Keeping Extracts Up-to-date
Many people don’t need OSM data from the whole planet in their database but only a small extract, say the data for a city or a country. For one-time imports this is fine, you create the extract with a tool like Osmium and import it. But keeping the database up-to-date is more complex. There are some services out there which offer OSM change files for extracts but they are limited to a fixed list of extracts and usually don’t offer minutely updates.
The alternative currently is to either filter the change files downloaded from planet.osm.org before feeding them into osm2pgsql or to apply them all and then filter the database afterwards. Both solutions are cumbersome and have their problems. It would be great to have a better solution here. Ideally osm2pgsql could just consume the diffs downloaded from planet.osm.org and do the right thing.
Resuming imports/updates
Imports with osm2pgsql can take quite some time and if something breaks you have to start from scratch. Some kind of “resume” feature is requested often and we should look into what’s needed for that.
We’d have to define checkpoints and make sure that all data is written to disk at that point. Then on restart osm2pgsql has to detect that it failed and resume at the correct point. In some situations, the user might also want to start osm2pgsql processing at a well defined point.
Tile Expiry
Osm2pgsql can generate a list of tiles that need to be expired due to updates to the database. It is memory intensive and tends to create larger tile expiry lists than necessary.

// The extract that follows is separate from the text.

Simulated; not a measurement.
{"material": "amorphous Ga₀.₈La₀.₂O₁.₅ on 4H-SiC", "family": "amorphous insulators on GaN and silicon carbide", "design": {"channel": "4H-SiC", "host": "Ga", "guest": "La", "share": 0.2, "nitrogen": 0}, "what": "one periodic stack of amorphous Ga₀.₈La₀.₂O₁.₅ and 4H-SiC(0001), with two interfaces", "formula": "Ga35La9C120H24O78Si120", "method": "Quenched from the melt with the learned potential PET-MAD, and partly relaxed in r²SCAN with the channel's inner planes held. The barriers use this stack's line-up, HSE06 edges for the channel, and dielectric-dependent PBE0 edges for the vibrating glass. The channel is two mirrored halves, whose backs are capped with hydrogen and face each other across a gap.", "check_against_measurements": {"summary": "Barriers for holes were compared with 18 photoemission values from three groups, mostly of simple oxides on GaN. A change of insulator within one group's values was 0.63 eV off, against 1.03 eV for predicting no change, but among the metal oxides alone it was hardly better than predicting no change. Barriers for electrons failed the same check (1.6 eV off, no better than no change), and oxynitrides, the interface's own dipole and the other properties are unchecked.", "properties": {"barrier for holes": {"bar": "missed, with an error in a change of 0.63 eV, where 0.5 was allowed and predicting no change gives 1.03", "least_change_taken_as_resolved": "0.65 eV"}}, "failed": {"barrier for electrons": "an error in a change of 1.63 eV, against a bar of 0.50 and 1.60 for predicting no change"}}, "known_limit": "Against 12 measured cases on GaN and SiC, ten of this method's conduction edges were within about 0.8 eV, as often high as low. MgO's was about 3 eV too low, and that of an oxide of Al and Ti 1.5 eV too high. So a change in the barrier for electrons between insulators was no better than predicting none.", "caveats": ["By our own rule, a cell is partly crystallised if its cations' strongest Bragg peak is over half a perfect crystal's. Glassy ones have 0.15 to 0.4 of it, and some lie between.", "The hybrid's gaps of these glasses can miss those of real films by about 2 eV either way. Silica's is 9.9 eV against a measured 8.9 (Afanas'ev and Stesmans, 2000), and MgO's barriers on GaN are 2.3 eV for holes and 0.1 for electrons, against a measured 1.2 and 2.8 (Supardan and colleagues, 2019)."], "quench_ps": 13.8, "partly_crystallised": false, "strongest_bragg_peak_of_the_cations": 0.209, "barriers_ev": {"electrons": -0.347, "holes": 2.264}, "r2scan_gap_at_one_k_point_ev": 2.649, "largest_force_left_ev_angstrom": 0.119, "structure_from_learned_potential": {"lattice_angstrom": [[9.228, 5.328, 0.0], [-9.228, 5.328, 0.0], [0.0, 0.0, 46.381]], "sites_fractional": [["Si", 0.0016, 0.5041, 0.5925], ["Si", 0.168, 0.8411, 0.5912], ["Si", 0.0014, 0.0036, 0.5903], ["Si", 0.1692, 0.3353, 0.5927], ["Si", 0.3403, 0.6754, 0.592], ["Si", 0.3394, 0.1728, 0.5892], ["Si", 0.5041, 0.5075, 0.5904], ["Si", 0.6705, 0.8385, 0.5905], ["Si", 0.4992, 0.0034, 0.5886], ["Si", 0.6701, 0.3399, 0.5905], ["Si", 0.8345, 0.6714, 0.5894], ["Si", 0.8312, 0.1711, 0.592], ["C", 0.1694, 0.672, 0.5792], ["C", 0.3326, 0.0024, 0.5762], ["C", 0.1688, 0.1702, 0.5776], ["C", 0.3335, 0.5042, 0.5785], ["C", 0.5032, 0.8376, 0.5768], ["C", 0.5045, 0.3402, 0.5767], ["C", 0.6699, 0.6724, 0.5765], ["C", 0.8365, 0.0064, 0.5777], ["C", 0.6671, 0.1714, 0.577], ["C", 0.837, 0.5048, 0.5773], ["C", 0.0015, 0.8377, 0.5771], ["C", 0.002, 0.3371, 0.579], ["Si", 0.1671, 0.6674, 0.5373], ["Si", 0.3327, 0.9999, 0.536], ["Si", 0.1667, 0.1675, 0.5367], ["Si", 0.3328, 0.5006, 0.5372], ["Si", 0.5004, 0.8335, 0.5364], ["Si", 0.501, 0.3346, 0.5363], ["Si", 0.6671, 0.6675, 0.5362], ["Si", 0.8339, 0.0014, 0.5368], ["Si", 0.6669, 0.1676, 0.5364], ["Si", 0.8339, 0.5005, 0.5365], ["Si", 0.0003, 0.8341, 0.5363], ["Si", 0.0004, 0.334, 0.5375], ["C", 0.1667, 0.5, 0.5231], ["C", 0.3333, 0.8333, 0.5231], ["C", 0.1667, 1.0, 0.5231], ["C", 0.3333, 0.3333, 0.5231], ["C", 0.5, 0.6667, 0.5231], ["C", 0.5, 0.1667, 0.5231], ["C", 0.6667, 0.5, 0.5231], ["C", 0.8333, 0.8333, 0.5231], ["C", 0.6667, 1.0, 0.5231], ["C", 0.8333, 0.3333, 0.5231], ["C", 0.0, 0.6667, 0.5231], ["C", 0.0, 0.1667, 0.5231], ["Si", 0.1667, 0.5, 0.4823], ["Si", 0.3333, 0.8333, 0.4823], ["Si", 0.1667, 1.0, 0.4823], ["Si", 0.3333, 0.3333, 0.4823], ["Si", 0.5, 0.6667, 0.4823], ["Si", 0.5, 0.1667, 0.4823], ["Si", 0.6667, 0.5, 0.4823], ["Si", 0.8333, 0.8333, 0.4823], ["Si", 0.6667, 1.0, 0.4823], ["Si", 0.8333, 0.3333, 0.4823], ["Si", 0.0, 0.6667, 0.4823], ["Si", 0.0, 0.1667, 0.4823], ["C", 0.1667, 0.6667, 0.4687], ["C", 0.3333, 0.0, 0.4687], ["C", 0.1667, 0.1667, 0.4687], ["C", 0.3333, 0.5, 0.4687], ["C", 0.5, 0.8333, 0.4687], ["C", 0.5, 0.3333, 0.4687], ["C", 0.6667, 0.6667, 0.4687], ["C", 0.8333, 0.0, 0.4687], ["C", 0.6667, 0.1667, 0.4687], ["C", 0.8333, 0.5, 0.4687], ["C", 0.0, 0.8333, 0.4687], ["C", 0.0, 0.3333, 0.4687], ["Si", 0.1667, 0.6667, 0.428], ["Si", 0.3333, 0.0, 0.428], ["Si", 0.1667, 0.1667, 0.428], ["Si", 0.3333, 0.5, 0.428], ["Si", 0.5, 0.8333, 0.428], ["Si", 0.5, 0.3333, 0.428], ["Si", 0.6667, 0.6667, 0.428], ["Si", 0.8333, 0.0, 0.428], ["Si", 0.6667, 0.1667, 0.428], ["Si", 0.8333, 0.5, 0.428], ["Si", 0.0, 0.8333, 0.428], ["Si", 0.0, 0.3333, 0.428], ["C", 1.0, 0.5, 0.4145], ["C", 0.1667, 0.8333, 0.4145], ["C", 0.0, 0.0, 0.4145], ["C", 0.1667, 0.3333, 0.4145], ["C", 0.3333, 0.6667, 0.4145], ["C", 0.3333, 0.1667, 0.4145], ["C", 0.5, 0.5, 0.4145], ["C", 0.6667, 0.8333, 0.4145], ["C", 0.5, 1.0, 0.4145], ["C", 0.6667, 0.3333, 0.4145], ["C", 0.8333, 0.6667, 0.4145], ["C", 0.8333, 0.1667, 0.4145], ["Si", 1.0, 0.5, 0.3737], ["Si", 0.1667, 0.8333, 0.3737], ["Si", 0.0, 0.0, 0.3737], ["Si", 0.1667, 0.3333, 0.3737], ["Si", 0.3333, 0.6667, 0.3737], ["Si", 0.3333, 0.1667, 0.3737], ["Si", 0.5, 0.5, 0.3737], ["Si", 0.6667, 0.8333, 0.3737], ["Si", 0.5, 1.0, 0.3737], ["Si", 0.6667, 0.3333, 0.3737], ["Si", 0.8333, 0.6667, 0.3737], ["Si", 0.8333, 0.1667, 0.3737], ["C", 0.1667, 0.6667, 0.3601], ["C", 0.3333, 0.0, 0.3601], ["C", 0.1667, 0.1667, 0.3601], ["C", 0.3333, 0.5, 0.3601], ["C", 0.5, 0.8333, 0.3601], ["C", 0.5, 0.3333, 0.3601], ["C", 0.6667, 0.6667, 0.3601], ["C", 0.8333, 0.0, 0.3601], ["C", 0.6667, 0.1667, 0.3601], ["C", 0.8333, 0.5, 0.3601], ["C", 0.0, 0.8333, 0.3601], ["C", 0.0, 0.3333, 0.3601], ["H", 0.1667, 0.6667, 0.337], ["H", 0.3333, 0.0, 0.337], ["H", 0.1667, 0.1667, 0.337], ["H", 0.3333, 0.5, 0.337], ["H", 0.5, 0.8333, 0.337], ["H", 0.5, 0.3333, 0.337], ["H", 0.6667, 0.6667, 0.337], ["H", 0.8333, 0.0, 0.337], ["H", 0.6667, 0.1667, 0.337], ["H", 0.8333, 0.5, 0.337], ["H", 0.0, 0.8333, 0.337], ["H", 0.0, 0.3333, 0.337], ["Si", 0.0027, 0.5028, 0.0006], ["Si", 0.1709, 0.8354, 0.9999], ["Si", 0.9999, 0.0014, 0.9992], ["Si", 0.1653, 0.3347, 0.0013], ["Si", 0.3345, 0.6643, 0.0009], ["Si", 0.3347, 0.1716, 0.9988], ["Si", 0.5042, 0.5007, 0.9999], ["Si", 0.666, 0.8298, 0.9995], ["Si", 0.4982, 0.9975, 0.999], ["Si", 0.6676, 0.3352, 0.0016], ["Si", 0.8364, 0.6695, 0.9996], ["Si", 0.8329, 0.1714, 0.0002], ["C", 0.1688, 0.6674, 0.0139], ["C", 0.3354, 0.0046, 0.0129], ["C", 0.1671, 0.1677, 0.0131], ["C", 0.3355, 0.4989, 0.0137], ["C", 0.5007, 0.8325, 0.0133], ["C", 0.5006, 0.3338, 0.0137], ["C", 0.669, 0.6672, 0.0138], ["C", 0.832, 0.0015, 0.0124], ["C", 0.6648, 0.166, 0.0135], ["C", 0.8357, 0.5024, 0.0136], ["C", 0.0022, 0.8354, 0.0132], ["C", 0.9996, 0.3351, 0.0143], ["Si", 0.1669, 0.6668, 0.0544], ["Si", 0.3338, 0.0012, 0.0538], ["Si", 0.1669, 0.1664, 0.0541], ["Si", 0.334, 0.4999, 0.0544], ["Si", 0.5002, 0.8333, 0.0541], ["Si", 0.4997, 0.3331, 0.0544], ["Si", 0.6671, 0.6668, 0.0543], ["Si", 0.8329, 0.0001, 0.0538], ["Si", 0.666, 0.166, 0.0543], ["Si", 0.834, 0.5008, 0.0544], ["Si", 0.0003, 0.8337, 0.054], ["Si", 0.9998, 0.3335, 0.0547], ["C", 0.1667, 0.5, 0.0677], ["C", 0.3333, 0.8333, 0.0677], ["C", 0.1667, 1.0, 0.0677], ["C", 0.3333, 0.3333, 0.0677], ["C", 0.5, 0.6667, 0.0677], ["C", 0.5, 0.1667, 0.0677], ["C", 0.6667, 0.5, 0.0677], ["C", 0.8333, 0.8333, 0.0677], ["C", 0.6667, 1.0, 0.0677], ["C", 0.8333, 0.3333, 0.0677], ["C", 0.0, 0.6667, 0.0677], ["C", 0.0, 0.1667, 0.0677], ["Si", 0.1667, 0.5, 0.1086], ["Si", 0.3333, 0.8333, 0.1086], ["Si", 0.1667, 1.0, 0.1086], ["Si", 0.3333, 0.3333, 0.1086], ["Si", 0.5, 0.6667, 0.1086], ["Si", 0.5, 0.1667, 0.1086], ["Si", 0.6667, 0.5, 0.1086], ["Si", 0.8333, 0.8333, 0.1086], ["Si", 0.6667, 1.0, 0.1086], ["Si", 0.8333, 0.3333, 0.1086], ["Si", 0.0, 0.6667, 0.1086], ["Si", 0.0, 0.1667, 0.1086], ["C", 0.1667, 0.6667, 0.1222], ["C", 0.3333, 0.0, 0.1222], ["C", 0.1667, 0.1667, 0.1222], ["C", 0.3333, 0.5, 0.1222], ["C", 0.5, 0.8333, 0.1222], ["C", 0.5, 0.3333, 0.1222], ["C", 0.6667, 0.6667, 0.1222], ["C", 0.8333, 0.0, 0.1222], ["C", 0.6667, 0.1667, 0.1222], ["C", 0.8333, 0.5, 0.1222], ["C", 0.0, 0.8333, 0.1222], ["C", 0.0, 0.3333, 0.1222], ["Si", 0.1667, 0.6667, 0.1629], ["Si", 0.3333, 0.0, 0.1629], ["Si", 0.1667, 0.1667, 0.1629], ["Si", 0.3333, 0.5, 0.1629], ["Si", 0.5, 0.8333, 0.1629], ["Si", 0.5, 0.3333, 0.1629], ["Si", 0.6667, 0.6667, 0.1629], ["Si", 0.8333, 0.0, 0.1629], ["Si", 0.6667, 0.1667, 0.1629], ["Si", 0.8333, 0.5, 0.1629], ["Si", 0.0, 0.8333, 0.1629], ["Si", 0.0, 0.3333, 0.1629], ["C", 1.0, 0.5, 0.1763], ["C", 0.1667, 0.8333, 0.1763], ["C", 0.0, 0.0, 0.1763], ["C", 0.1667, 0.3333, 0.1763], ["C", 0.3333, 0.6667, 0.1763], ["C", 0.3333, 0.1667, 0.1763], ["C", 0.5, 0.5, 0.1763], ["C", 0.6667, 0.8333, 0.1763], ["C", 0.5, 1.0, 0.1763], ["C", 0.6667, 0.3333, 0.1763], ["C", 0.8333, 0.6667, 0.1763], ["C", 0.8333, 0.1667, 0.1763], ["Si", 1.0, 0.5, 0.2171], ["Si", 0.1667, 0.8333, 0.2171], ["Si", 0.0, 0.0, 0.2171], ["Si", 0.1667, 0.3333, 0.2171], ["Si", 0.3333, 0.6667, 0.2171], ["Si", 0.3333, 0.1667, 0.2171], ["Si", 0.5, 0.5, 0.2171], ["Si", 0.6667, 0.8333, 0.2171], ["Si", 0.5, 1.0, 0.2171], ["Si",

Polygon expiry is the most obvious target for improvements. We should expire only tiles directly affected instead of the whole bounding box of the polygon. Also on the wish list is an expiry that only takes the areas that have changed into account instead of the whole polygon.
There are other parameters to expiry which we might want to give the user an influence over. This needs a deep look into what users actually need and how we can best support it.
Debugging and Testing Support for Style Writers
The flex output introduces a lot of flexibility and we should find ways of aiding the style writers with testing and debugging their Lua config files.
The new BDD testing framework might serve as a base for such a test tool. It needs to be reviewed and the exising BDD commands cleaned up. Then we need some scaffolding that allows the user to invoke the tests and some user documentation on how to test user laud scripts.